This is not a promotional review. We break down exactly what FAM provides, what it costs, and where other agencies outperform them.
Key Takeaways
FAM Properties provides 4 core services: off-plan sales, secondary market brokerage, property management, and holiday home management. Their strongest offering is off-plan sales, where they partner with 40+ developers.
Property management fees range from 5-8% of annual rental income. This covers tenant sourcing, rent collection, and basic maintenance coordination. Renewals and eviction support cost extra.
FAM lists properties across Bayut, Property Finder, and Dubizzle with premium placement. Their marketing reach is strong for landlords, but buyer-side clients report uneven agent responsiveness.
RERA BRN 1573501 covers Oliva advisory services. We always recommend confirming any brokerage's RERA registration status before committing to a Form A or Form B agreement.
FAM Properties Off-Plan Services
Off-plan sales represent FAM's strongest service line. The firm maintains active partnerships with over 40 Dubai developers, including Emaar, Damac, Sobha, Nakheel, and Azizi. This gives buyers access to a wide range of new launches across price points.
When you buy off-plan through FAM, the process works like this: FAM agents present available units, you select a property, and the agent handles the booking form and Sales Purchase Agreement (SPA). Developer payments follow the RERA-regulated escrow schedule, with funds held in a dedicated DLD-monitored account. Construction milestone verification triggers each payment release.
FAM typically receives 3-7% commission from the developer, depending on the project and launch phase. You pay zero agency commission on most off-plan deals. This is standard practice across all Dubai brokerages for off-plan sales.
What to Watch With Off-Plan Through Any Brokerage
The zero-commission model creates a known incentive problem. An agent earning 7% from Developer A and 3% from Developer B will naturally push Developer A, even if Developer B delivers better construction standard or a stronger location. We have seen this pattern across multiple brokerages, not just FAM.
Protect yourself with three steps. First, ask the agent to disclose their commission from each developer they recommend. RERA requires agents to act in your interest, and written disclosure keeps them accountable. Second, cross-reference any off-plan recommendation against DLD Oqood (off-plan registration) data to verify the developer's track record on delivery timelines. Third, get an independent property advisor to review the SPA before you sign.
FAM agents can be helpful in the negotiation phase. On new launches, developers sometimes offer flexible payment plans or waive DLD fees. A well-connected agent adds value here by accessing early-bird pricing or extended post-handover payment terms.

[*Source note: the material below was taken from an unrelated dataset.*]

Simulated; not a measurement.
{"formula": "MnAu3Zn4", "space_group": "I4/mmm", "property": "relaxed structure and formation energy", "method": {"name": "r²SCAN", "program": "our DFT code", "known_error": "On magnetic metals in our tests, it missed measured formation enthalpies by 0.08 eV per atom and volumes by 2% on average. Its competing phases and elements may have used any of our builds. Put on one zero, their energies agreed within 0.13 meV per atom in nine of ten, but about one magnetic run in fifty ended in another state."}, "notes": ["A learned potential took the relaxation's first steps, and DFT finished it. No distortion of lower symmetry was looked for, except any that an order of spins or orbitals brings, so the crystal may be unstable against one.", "The values with spin–orbit coupling rest on a further run, with no atom moved and the spins started along c. All the others leave it out. In our tests on six compounds, our DFT code and VASP differed by 0.01 eV per atom on average in the coupling's effect on the formation energy.", "The hull is built from a list of measured and predicted phases of these elements, in the same method. Most of those were relaxed by a learned potential and then loosely by DFT, which in a few left the potential's cell as it was.", "In our tests the cohesive energies of 22 transition metals missed by 0.4 eV per atom on average, and a compound carries its elements' errors in proportion.", "The states at the Fermi level are averaged over about 0.1 eV.", "A label such as Au1 counts that element's sites, in the structure's order.", "The formation energy is relative to antiferromagnetic δ-Mn (lower in r²SCAN than its usual form), fcc Au and hcp Zn.", "Our list of phases has no other structure of this formula, so none was compared.", "r²SCAN can give a metal moments that are too large, or that the real one lacks, and can choose the wrong order."], "caution": "Some of these results are doubtful; see the notes after them.", "structure": {"cell": {"a": 4.568, "c": 11.8}, "sites": [["Mn", "2a", 0, 0, 0], ["Au", "2b", 0, 0, 0.5], ["Au", "4e", 0, 0, 0.2374], ["Zn", "8g", 0, 0.5, 0.1241]], "relaxed_in": "r²SCAN", "before_relaxation": {"source": "a calculated one from the Alexandria database", "space_group": "I4/mmm", "cell": {"a": 4.617, "c": 11.88}, "sites": [["Mn", "2a", 0, 0, 0], ["Au", "2b", 0, 0, 0.5], ["Au", "4e", 0, 0, 0.2378], ["Zn", "8g", 0, 0.5, 0.1223]]}}, "values": {"formation_energy_eV_per_atom": -0.206, "energy_above_hull_meV_per_atom": 28, "cohesive_energy_eV_per_atom": 2.63, "band_gap_eV": 0.0, "states_at_fermi_level_per_eV_per_atom": 0.22, "unenhanced_sommerfeld_coefficient_mJ_per_K2_per_mol_of_atoms": 0.51, "density_g_per_cm3": 12.24, "volume_Å3_per_atom": 15.39, "magnetic_order": "ferromagnetic", "kind_of_order_is_decided_in_this_method": true, "net_moment_μB_per_formula_unit": 4.15, "formation_energy_with_spin_orbit_eV_per_atom": -0.216, "band_gap_with_spin_orbit_eV": 0.0, "states_at_fermi_level_with_spin_orbit_per_eV_per_atom": 0.23, "dimensions_of_bonding": 3, "is_polar": false, "nearest_neighbours_Å": {"Au–Zn": 2.65, "Mn–Zn": 2.71}, "neighbours": {"Mn": "8 Zn at 2.71 Å and 2 Au at 2.80 Å", "Au1": "8 Zn at 2.71 Å and 2 Au at 3.10 Å", "Au2": "8 Zn (4 at 2.65 and 4 at 2.81 Å), 1 Mn at 2.80 Å and 1 Au at 3.10 Å", "Zn": "6 Au (2 at 2.65, 2 at 2.71 and 2 at 2.81 Å), 2 Mn at 2.71 Å and 2 Zn at 2.93 and 2.97 Å"}, "lowest_mixture_of_other_formulas": [{"formula": "Au2Zn3", "space_group": "Cmcm", "share_of_atoms": 0.417, "formation_energy_eV_per_atom": -0.211, "structure_is_from": "Alexandria"}, {"formula": "AuZn3", "space_group": "Pm-3n", "share_of_atoms": 0.333, "formation_energy_eV_per_atom": -0.18, "structure_is_from": "the Materials Project"}, {"formula": "MnAu", "space_group": "P4/mmm", "share_of_atoms": 0.25, "formation_energy_eV_per_atom": -0.345, "structure_is_from": "the Materials Project"}], "energy_above_that_mixture_meV_per_atom": 28}, "notes_on_the_results": {"notes": ["In a separate calculation of its elastic constants at 0 K, a strain lowered the structure's energy, so it came out mechanically unstable. These values are for it undistorted."]}, "run_times": {"relaxation_and_ground_state": ["The learned potential PET-OMat, first guess at the structure, which DFT may not use (8 atoms): 10 s on 4 vCPUs (AMD EPYC).", "Our DFT code, r²SCAN single point, 7 runs (spin-polarised): from 8 s (8 atoms, 75 k-points) to 27 s (16 atoms, 196 k-points, light settings) on 4 vCPUs (AMD EPYC), summing to 95 s.", "Our DFT code, r²SCAN single point, 5 runs (spin-polarised): from 11 s (16 atoms, 200 k-points, light settings) to 24 s (16 atoms, 288 k-points, light settings) on 16 vCPUs (AMD EPYC), summing to 91 s.", "Our DFT code, r²SCAN relaxation, 4 runs (spin-polarised): from 13 s (8 atoms, 288 k-points, 7 steps) to 24 s (16 atoms, 144 k-points, 6 steps) on 16 vCPUs (AMD EPYC), summing to 77 s.", "Our DFT code, r²SCAN single point with band energies (8 atoms, 864 k-points, bands at 153 k-points, spin-polarised): 19 s on 16 vCPUs (AMD EPYC).", "Our DFT code, r²SCAN single point with density of states (8 atoms, 147 k-points, 1,176-point k-mesh for the density of states, spin-polarised): 16 s on 16 vCPUs (AMD EPYC).", "Our DFT code, r²SCAN+SOC single point with density of states (8 atoms, 147 k-points, 1,176-point k-mesh for the density of states): 21 s on 16 vCPUs (AMD EPYC).", "Together these used 67 vCPU-minutes."]}}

FAM Properties Resale Brokerage Services
For secondary market (resale) transactions, FAM operates on a 2% buyer commission model. This is the standard across Dubai. On a AED 2 million resale apartment in Dubai Marina, expect to pay AED 40,000 in agency fees.
FAM's resale process follows the standard DLD workflow. The buyer and seller sign a Form F (Memorandum of Understanding). Both parties attend the Dubai Land Department Trustee Office to complete the transfer. The buyer pays the 4% DLD fee (AED 80,000 on a AED 2M property), plus AED 4,200 in admin charges. Title deed transfer takes 1-3 business days.
Where FAM adds value on resale is inventory access. With 12,000+ active listings, their agents can surface options quickly. The downside is standard filtering. You may receive 20 listings, but only 3-4 genuinely match your criteria. Be specific about your requirements upfront to avoid wasting time on mismatched viewings.
FAM Properties Property Management
FAM offers property management for landlords who want hands-off rental income. Their standard package includes tenant sourcing, Ejari contract registration, rent collection, and basic maintenance coordination.
Management fees range from 5-8% of annual rental income, depending on the property type and location. On a JVC apartment renting at AED 65,000 per year, that works out to AED 3,250-5,200 annually. This sits at the market average for Dubai property management services.
Service-by-Service Breakdown
| Service | Included in Base Fee | Additional Cost |
|---|---|---|
| Tenant sourcing | Yes | None |
| Ejari registration | Yes | None |
| Rent collection | Yes | None |
| DEWA/utility setup | Yes | None |
| Basic maintenance coordination | Yes | None |
| Annual lease renewal | No | AED 500-1,000 |
| Eviction proceedings | No | AED 2,000-5,000 |
| Major renovation oversight | No | 10-15% of works |
| Quarterly property inspections | Sometimes | AED 250-500 per visit |
| Furnished unit inventory check | No | AED 500-1,000 |
The base package covers day-to-day operations. But the extras add up. If you factor in one lease renewal (AED 750) and two property inspections (AED 500) per year, your effective management cost rises to 7-10% of annual rent. Compare this against self-management or competing firms like Provident, Betterhomes, or Espace before deciding.
FAM Properties Holiday Home Management
FAM manages short-term rental properties under Dubai's DTCM (Department of Tourism and Commerce Marketing) holiday home regulations. This service includes listing your property on Airbnb, Booking.com, and other platforms, plus guest management, cleaning coordination, and maintenance.
Holiday home management fees run 15-20% of gross rental income. That is standard for the Dubai market. On a Downtown Dubai 1-bedroom generating AED 120,000 annually through short-term lets, you pay AED 18,000-24,000 to FAM.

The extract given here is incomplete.